To visually compare the behaviors of such noticeable curves and of the sample set, we have included the entire original observations in the figure in light orange without markers. To compare depth-based results with other centrality measures, we have also included the sample mean function —in black without markers. Outliers and the previously identified clusters cause a bad representation of the network typical behavior —as we have considered the estimation using all the observations, and the mean is not a robust centrality measure. We have also included the deepest observation of our sample as an alternative centrality measure —it is equivalent to the sample median. To compare the basis restriction effect (which improves the representation of the centrality measures) we show both the original observation and the estimation—red with diamonds, and blue with squares, respectively. Both of them represent the network usual behavior better than the mean function as they suffer from lower distortions by non-usual patterns.

Moreover, we have considered the depth-based ranking of observations to define thresholds for extreme values. We have included in Fig. 4 the behavior of the time series with the minimum depth value both in the epigraph (green with asterisks) and in the hypograph (green with crosses) of the deepest function. Additionally, we have constructed curves that punctually minimize the depth value. Specifically, in Fig. 4 we represent curves that leave out the 5 % of the most extreme values of the observations.

3.2 Network Data Reduction

There are some previous works that have addressed the reduction of data requirements in the scope of network monitoring. For example, some data preprocessing techniques that can be understood as FDA precursors are those included in [13, 18]. Authors in both works use multi-resolution analysis based on wavelets to compress network measurement. They provide a statistical evaluation of the properties of such compression method, obtaining interesting results. Formally, multi-resolution analysis provides a functional representation of data, making use of a specific functional basis. As we explained in Section 2, this is usually the first step when using FDA techniques. As a consequence, we are proposing a general setup that includes the results in those works. In [19] authors apply Principal Component Analysis (PCA) on throughput records to obtain eigenflows that represent different variance levels of the observations. The idea is similar to that of FPCA we introduced in Section 2, but it makes no use of a previous data representation in terms of a functional basis. This aspect makes it difficult to interpret the meaning of each eigenflow, as this method does not provide a semantic intuition of the information structure which is being used. Remarkably, that proposal points towards the advantages of the consideration of some network measurements as functional data.

Our results prove that FPCA is feasible as a data reduction technique during network measurements time series analysis. By selecting only the first 30 functional principal components, the number of data elements required to reconstruct the original observations is less than a 16 % of the original data. This data reduction provides good global estimations of data (the median and 95 th percentile of the mean absolute percentage error (MAPE) is less than 7.5 % and 15 %, respectively) and punctual error is below 10 % in most cases—this is the median of the 95 th percentile punctual relative error, as shown in Fig. 3.
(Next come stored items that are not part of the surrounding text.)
As at the Al position in alpha-Al2O3 (charge -3, spin 1/2, about C1 symmetry, nucleus: Al with 6 O at 1.85 to 2.02 Å, 2.67 Å from the atom with the most spin) was studied in DD-PBE0 on HSE06 geometries (remark: this charge is never the stable one; the sign means little, as η is near 1), where its ²⁷Al quadrupolar coupling constant equals 3.58 MHz.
DFT-r2SCAN gives MgCdHgTe3 (Cm) a mean electron mass of 0.10 m_e.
Simulation summary

Formula & Space group & Case & Method & Remark & Result \\
\hline
LaSi2 & #141 & C_i center & LAK + defect scattering theory & not checked against measurements & Tr(Δρ0)/(3c) (c → 0) 25.2 μΩ cm per at.% \\
gas-phase reaction Rh(iPr-amd)(cod) + H2 → RhH(cod) + HiPr-amd & - & cod: 1,5-cyclooctadiene, iPr-amd: N,N'-diisopropylacetamidinato & transition-state theory on PBE0-D3(BJ) & not checked against measurements; the saddle lies below the separated products; oxidative addition wasn't searched & log10 of the pseudo-first-order rate coefficient (s⁻¹) at 200 °C under 100 Pa of the co-reactant -3.5; log10 of the pseudo-first-order rate coefficient (s⁻¹) at 300 °C under 100 Pa of the co-reactant -2.3; log10 of the pseudo-first-order rate coefficient (s⁻¹) at 400 °C under 100 Pa of the co-reactant -1.4 \\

When compared to the previously mentioned methods (i.e., PCA and wavelets), these error values are very promising. In the same experimental setup, FPCA outperforms PCA for extreme values (that is, it keeps the 95 th percentile of MAPE lower than PCA) and provides estimations with similar errors in the rest of the cases. Furthermore, it obtains better results than the other methods when the data volume is drastically reduced to 1 % of the original data (which is in the order of the recommendation in RFC 1857 [20] for data lasting more than a year) reducing the MAPE values in a range from 7 to 54 %.

3.3 Network Data Clustering

Following with the FPCA representation, we have studied the two clusters that we detected when using the coefficient with respect to the first functional principal component. The analysis of such problem indicates that the difference in the behavior of each cluster makes the problem easily separable, and that the average value of each curve is determinant when assigning it to one of the clusters. Remarkably, using only that single projection (see Fig. 2) we have been able to obtain the same assignment that the one provided by K-means algorithm when fed with all the values of the daily throughput curves —which illustrates the potential of this functional approach in feature selection. For the sake of brevity, we omit further performance comparisons between other clustering algorithms in this work: for those interested in this matter, we point to [17], where authors have surveyed several functional clustering algorithms on well-known problems.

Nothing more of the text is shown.